The task
Here are the records. Write out exactly the lines between the one holding "V -0.274 4.539 9.764" and the one holding "Pt 10.305 -8.941 -17.019", inclusive.
Supplied material START
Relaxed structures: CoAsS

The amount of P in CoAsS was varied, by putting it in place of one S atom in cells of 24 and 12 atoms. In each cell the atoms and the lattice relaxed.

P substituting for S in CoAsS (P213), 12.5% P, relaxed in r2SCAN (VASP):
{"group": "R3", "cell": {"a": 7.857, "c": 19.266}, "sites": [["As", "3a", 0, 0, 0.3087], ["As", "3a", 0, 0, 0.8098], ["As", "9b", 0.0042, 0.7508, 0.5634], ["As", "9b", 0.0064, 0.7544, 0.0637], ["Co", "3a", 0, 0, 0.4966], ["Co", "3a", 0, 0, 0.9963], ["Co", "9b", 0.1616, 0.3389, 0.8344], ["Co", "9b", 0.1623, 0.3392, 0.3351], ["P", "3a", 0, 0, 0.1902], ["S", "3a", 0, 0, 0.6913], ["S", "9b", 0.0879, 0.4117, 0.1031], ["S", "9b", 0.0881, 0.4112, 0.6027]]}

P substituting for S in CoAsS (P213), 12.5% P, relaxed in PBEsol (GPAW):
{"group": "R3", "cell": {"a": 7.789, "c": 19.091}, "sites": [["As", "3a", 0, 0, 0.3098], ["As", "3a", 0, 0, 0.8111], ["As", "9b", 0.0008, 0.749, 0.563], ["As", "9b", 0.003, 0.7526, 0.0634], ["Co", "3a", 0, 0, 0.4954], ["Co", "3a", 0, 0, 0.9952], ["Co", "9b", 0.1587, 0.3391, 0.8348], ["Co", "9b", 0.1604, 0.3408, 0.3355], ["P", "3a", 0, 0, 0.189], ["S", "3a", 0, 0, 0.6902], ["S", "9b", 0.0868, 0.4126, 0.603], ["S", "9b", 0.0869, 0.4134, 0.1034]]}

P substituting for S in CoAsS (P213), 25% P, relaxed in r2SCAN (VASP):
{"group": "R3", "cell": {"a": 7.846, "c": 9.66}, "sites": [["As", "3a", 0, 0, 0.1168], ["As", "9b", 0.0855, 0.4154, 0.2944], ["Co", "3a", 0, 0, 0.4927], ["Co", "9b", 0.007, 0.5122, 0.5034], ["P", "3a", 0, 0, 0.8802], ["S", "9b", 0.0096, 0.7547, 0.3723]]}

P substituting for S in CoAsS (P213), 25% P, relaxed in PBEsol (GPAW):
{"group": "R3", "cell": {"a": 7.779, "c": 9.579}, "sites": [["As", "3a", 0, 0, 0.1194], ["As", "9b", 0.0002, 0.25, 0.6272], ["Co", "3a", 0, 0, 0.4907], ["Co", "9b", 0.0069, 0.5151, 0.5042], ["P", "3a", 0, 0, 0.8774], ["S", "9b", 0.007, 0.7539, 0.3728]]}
Supplied material END
Supplied material START
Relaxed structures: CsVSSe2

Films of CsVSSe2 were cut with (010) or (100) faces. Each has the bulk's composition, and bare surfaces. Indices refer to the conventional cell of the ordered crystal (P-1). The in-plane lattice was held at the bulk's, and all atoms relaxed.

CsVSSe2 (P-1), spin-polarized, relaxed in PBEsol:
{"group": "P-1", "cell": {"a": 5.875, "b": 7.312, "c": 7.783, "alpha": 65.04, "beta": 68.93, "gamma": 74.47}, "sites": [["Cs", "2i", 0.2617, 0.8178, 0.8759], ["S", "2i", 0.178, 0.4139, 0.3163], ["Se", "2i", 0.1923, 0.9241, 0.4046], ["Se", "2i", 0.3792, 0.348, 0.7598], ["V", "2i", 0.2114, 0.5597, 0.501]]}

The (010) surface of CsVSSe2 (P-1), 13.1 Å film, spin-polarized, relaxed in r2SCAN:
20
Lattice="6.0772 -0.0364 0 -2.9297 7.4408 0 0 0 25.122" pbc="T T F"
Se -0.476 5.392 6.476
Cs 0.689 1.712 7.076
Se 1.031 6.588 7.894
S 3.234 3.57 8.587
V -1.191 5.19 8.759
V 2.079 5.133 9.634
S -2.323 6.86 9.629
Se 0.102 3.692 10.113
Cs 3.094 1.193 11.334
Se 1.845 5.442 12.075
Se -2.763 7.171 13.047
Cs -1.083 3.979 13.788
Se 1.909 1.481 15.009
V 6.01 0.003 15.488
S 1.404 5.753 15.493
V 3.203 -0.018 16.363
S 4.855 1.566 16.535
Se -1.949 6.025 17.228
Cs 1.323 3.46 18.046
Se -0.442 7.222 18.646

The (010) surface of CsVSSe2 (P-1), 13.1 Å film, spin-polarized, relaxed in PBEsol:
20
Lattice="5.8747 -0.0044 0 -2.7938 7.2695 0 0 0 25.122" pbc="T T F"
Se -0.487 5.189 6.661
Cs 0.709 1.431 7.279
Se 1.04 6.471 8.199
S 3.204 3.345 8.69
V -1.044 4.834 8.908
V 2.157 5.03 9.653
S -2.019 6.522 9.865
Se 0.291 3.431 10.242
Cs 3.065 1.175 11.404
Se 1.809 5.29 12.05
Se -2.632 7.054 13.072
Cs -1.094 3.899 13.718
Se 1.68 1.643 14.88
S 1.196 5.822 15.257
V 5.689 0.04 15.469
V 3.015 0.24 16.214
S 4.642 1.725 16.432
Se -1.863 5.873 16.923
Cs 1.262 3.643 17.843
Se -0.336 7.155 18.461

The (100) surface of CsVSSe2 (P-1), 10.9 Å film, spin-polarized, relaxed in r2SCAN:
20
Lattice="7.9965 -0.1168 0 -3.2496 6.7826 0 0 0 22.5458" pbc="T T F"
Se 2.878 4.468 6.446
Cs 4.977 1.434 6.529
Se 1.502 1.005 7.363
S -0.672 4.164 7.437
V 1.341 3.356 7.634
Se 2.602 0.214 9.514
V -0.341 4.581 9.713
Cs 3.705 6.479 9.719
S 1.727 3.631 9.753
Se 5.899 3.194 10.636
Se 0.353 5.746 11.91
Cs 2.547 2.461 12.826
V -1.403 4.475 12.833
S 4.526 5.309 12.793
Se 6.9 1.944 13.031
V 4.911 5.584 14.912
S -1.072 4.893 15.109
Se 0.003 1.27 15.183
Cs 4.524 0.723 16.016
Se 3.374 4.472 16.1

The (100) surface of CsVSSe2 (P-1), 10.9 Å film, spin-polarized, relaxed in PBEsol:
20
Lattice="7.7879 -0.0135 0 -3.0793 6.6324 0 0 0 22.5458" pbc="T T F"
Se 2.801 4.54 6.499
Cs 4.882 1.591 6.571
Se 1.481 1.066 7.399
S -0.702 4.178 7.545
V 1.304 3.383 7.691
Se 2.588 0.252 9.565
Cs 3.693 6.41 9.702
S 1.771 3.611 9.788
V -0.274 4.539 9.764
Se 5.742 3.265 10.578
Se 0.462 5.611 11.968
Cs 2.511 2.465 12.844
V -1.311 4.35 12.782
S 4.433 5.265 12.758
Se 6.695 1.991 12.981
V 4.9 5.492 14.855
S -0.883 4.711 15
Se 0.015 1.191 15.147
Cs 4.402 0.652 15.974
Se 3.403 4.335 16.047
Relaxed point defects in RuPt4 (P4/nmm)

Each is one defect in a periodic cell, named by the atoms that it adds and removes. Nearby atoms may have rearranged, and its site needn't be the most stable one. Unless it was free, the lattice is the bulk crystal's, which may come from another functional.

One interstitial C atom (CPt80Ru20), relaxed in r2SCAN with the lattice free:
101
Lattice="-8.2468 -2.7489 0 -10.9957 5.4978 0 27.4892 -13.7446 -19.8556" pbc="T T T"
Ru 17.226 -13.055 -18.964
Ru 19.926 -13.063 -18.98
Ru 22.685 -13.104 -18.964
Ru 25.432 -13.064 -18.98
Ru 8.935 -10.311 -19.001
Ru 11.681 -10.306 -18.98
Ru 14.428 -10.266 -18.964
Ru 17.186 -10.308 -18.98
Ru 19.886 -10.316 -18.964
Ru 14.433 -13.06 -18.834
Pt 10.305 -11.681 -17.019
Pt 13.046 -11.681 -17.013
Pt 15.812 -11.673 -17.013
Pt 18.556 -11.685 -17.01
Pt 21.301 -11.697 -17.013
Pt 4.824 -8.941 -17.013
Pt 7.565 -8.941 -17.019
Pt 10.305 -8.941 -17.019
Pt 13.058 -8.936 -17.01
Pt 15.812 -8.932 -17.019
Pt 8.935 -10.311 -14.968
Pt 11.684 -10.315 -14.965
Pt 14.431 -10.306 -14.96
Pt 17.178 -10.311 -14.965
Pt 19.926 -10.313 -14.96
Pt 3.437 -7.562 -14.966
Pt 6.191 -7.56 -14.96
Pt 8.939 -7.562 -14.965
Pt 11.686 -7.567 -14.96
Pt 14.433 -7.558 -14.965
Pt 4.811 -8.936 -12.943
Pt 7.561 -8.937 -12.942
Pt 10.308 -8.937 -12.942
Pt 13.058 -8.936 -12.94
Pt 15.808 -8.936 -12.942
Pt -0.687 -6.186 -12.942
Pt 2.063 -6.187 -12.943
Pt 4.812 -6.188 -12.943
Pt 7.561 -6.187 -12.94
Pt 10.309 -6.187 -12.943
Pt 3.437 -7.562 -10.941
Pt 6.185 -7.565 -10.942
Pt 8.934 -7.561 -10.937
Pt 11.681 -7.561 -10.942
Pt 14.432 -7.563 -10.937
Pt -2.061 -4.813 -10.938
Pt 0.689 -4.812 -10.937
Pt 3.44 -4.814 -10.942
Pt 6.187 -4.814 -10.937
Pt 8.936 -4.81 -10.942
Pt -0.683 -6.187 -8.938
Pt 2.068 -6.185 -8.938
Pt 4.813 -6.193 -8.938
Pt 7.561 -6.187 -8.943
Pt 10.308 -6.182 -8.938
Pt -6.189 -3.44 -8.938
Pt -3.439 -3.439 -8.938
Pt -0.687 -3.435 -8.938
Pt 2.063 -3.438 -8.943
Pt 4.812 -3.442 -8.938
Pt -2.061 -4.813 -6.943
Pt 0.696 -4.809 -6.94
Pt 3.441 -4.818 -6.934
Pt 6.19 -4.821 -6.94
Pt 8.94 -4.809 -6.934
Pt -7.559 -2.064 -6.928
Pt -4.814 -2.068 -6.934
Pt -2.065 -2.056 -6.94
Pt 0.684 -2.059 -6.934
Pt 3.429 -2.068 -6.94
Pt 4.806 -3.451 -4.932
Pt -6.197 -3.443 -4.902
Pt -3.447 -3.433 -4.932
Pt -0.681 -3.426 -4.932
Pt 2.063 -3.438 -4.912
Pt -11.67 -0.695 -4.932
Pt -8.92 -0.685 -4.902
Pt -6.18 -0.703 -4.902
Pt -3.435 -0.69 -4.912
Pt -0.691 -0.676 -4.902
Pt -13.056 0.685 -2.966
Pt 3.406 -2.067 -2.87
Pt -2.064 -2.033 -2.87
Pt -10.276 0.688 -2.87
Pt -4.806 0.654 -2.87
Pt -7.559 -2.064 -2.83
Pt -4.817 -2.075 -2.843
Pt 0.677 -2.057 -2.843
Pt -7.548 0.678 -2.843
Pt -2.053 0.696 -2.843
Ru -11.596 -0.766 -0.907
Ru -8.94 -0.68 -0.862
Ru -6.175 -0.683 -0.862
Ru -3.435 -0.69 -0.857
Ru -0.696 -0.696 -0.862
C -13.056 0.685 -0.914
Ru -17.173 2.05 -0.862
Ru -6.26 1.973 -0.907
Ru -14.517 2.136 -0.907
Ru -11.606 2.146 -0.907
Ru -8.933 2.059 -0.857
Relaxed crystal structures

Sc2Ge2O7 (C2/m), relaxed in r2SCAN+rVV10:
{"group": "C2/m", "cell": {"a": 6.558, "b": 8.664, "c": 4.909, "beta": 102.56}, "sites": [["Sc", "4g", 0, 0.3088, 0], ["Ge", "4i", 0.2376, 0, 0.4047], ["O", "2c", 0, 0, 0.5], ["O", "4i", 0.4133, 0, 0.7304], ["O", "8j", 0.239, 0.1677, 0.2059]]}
Supplied material END
Supplied material START
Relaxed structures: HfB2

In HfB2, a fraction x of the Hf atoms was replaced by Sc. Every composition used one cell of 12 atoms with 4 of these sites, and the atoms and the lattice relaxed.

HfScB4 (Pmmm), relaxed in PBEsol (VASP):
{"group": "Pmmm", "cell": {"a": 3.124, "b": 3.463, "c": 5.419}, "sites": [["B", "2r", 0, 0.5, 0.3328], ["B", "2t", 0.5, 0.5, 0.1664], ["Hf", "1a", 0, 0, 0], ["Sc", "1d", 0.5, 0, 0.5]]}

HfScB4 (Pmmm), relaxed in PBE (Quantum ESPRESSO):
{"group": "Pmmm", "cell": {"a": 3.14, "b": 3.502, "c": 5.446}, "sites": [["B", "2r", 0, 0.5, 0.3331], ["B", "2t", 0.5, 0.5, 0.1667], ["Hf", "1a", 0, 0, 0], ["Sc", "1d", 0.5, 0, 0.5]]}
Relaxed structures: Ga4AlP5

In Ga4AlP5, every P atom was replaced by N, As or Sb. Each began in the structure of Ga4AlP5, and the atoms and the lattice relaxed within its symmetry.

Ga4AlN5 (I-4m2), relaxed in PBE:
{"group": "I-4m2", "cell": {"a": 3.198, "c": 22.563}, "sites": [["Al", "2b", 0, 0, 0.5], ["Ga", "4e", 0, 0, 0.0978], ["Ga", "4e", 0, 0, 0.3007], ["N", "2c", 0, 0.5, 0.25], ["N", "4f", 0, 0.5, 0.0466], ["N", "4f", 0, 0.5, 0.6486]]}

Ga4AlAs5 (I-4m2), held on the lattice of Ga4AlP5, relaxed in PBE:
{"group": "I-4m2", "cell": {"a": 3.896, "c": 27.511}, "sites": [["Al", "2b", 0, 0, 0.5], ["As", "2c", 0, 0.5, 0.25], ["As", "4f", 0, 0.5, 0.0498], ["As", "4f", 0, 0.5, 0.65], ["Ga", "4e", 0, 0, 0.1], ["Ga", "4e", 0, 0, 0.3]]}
Supplied material END
Written solution
V -0.274 4.539 9.764
Se 5.742 3.265 10.578
Se 0.462 5.611 11.968
Cs 2.511 2.465 12.844
V -1.311 4.35 12.782
S 4.433 5.265 12.758
Se 6.695 1.991 12.981
V 4.9 5.492 14.855
S -0.883 4.711 15
Se 0.015 1.191 15.147
Cs 4.402 0.652 15.974
Se 3.403 4.335 16.047
Relaxed point defects in RuPt4 (P4/nmm)

Each is one defect in a periodic cell, named by the atoms that it adds and removes. Nearby atoms may have rearranged, and its site needn't be the most stable one. Unless it was free, the lattice is the bulk crystal's, which may come from another functional.

One interstitial C atom (CPt80Ru20), relaxed in r2SCAN with the lattice free:
101
Lattice="-8.2468 -2.7489 0 -10.9957 5.4978 0 27.4892 -13.7446 -19.8556" pbc="T T T"
Ru 17.226 -13.055 -18.964
Ru 19.926 -13.063 -18.98
Ru 22.685 -13.104 -18.964
Ru 25.432 -13.064 -18.98
Ru 8.935 -10.311 -19.001
Ru 11.681 -10.306 -18.98
Ru 14.428 -10.266 -18.964
Ru 17.186 -10.308 -18.98
Ru 19.886 -10.316 -18.964
Ru 14.433 -13.06 -18.834
Pt 10.305 -11.681 -17.019
Pt 13.046 -11.681 -17.013
Pt 15.812 -11.673 -17.013
Pt 18.556 -11.685 -17.01
Pt 21.301 -11.697 -17.013
Pt 4.824 -8.941 -17.013
Pt 7.565 -8.941 -17.019
Pt 10.305 -8.941 -17.019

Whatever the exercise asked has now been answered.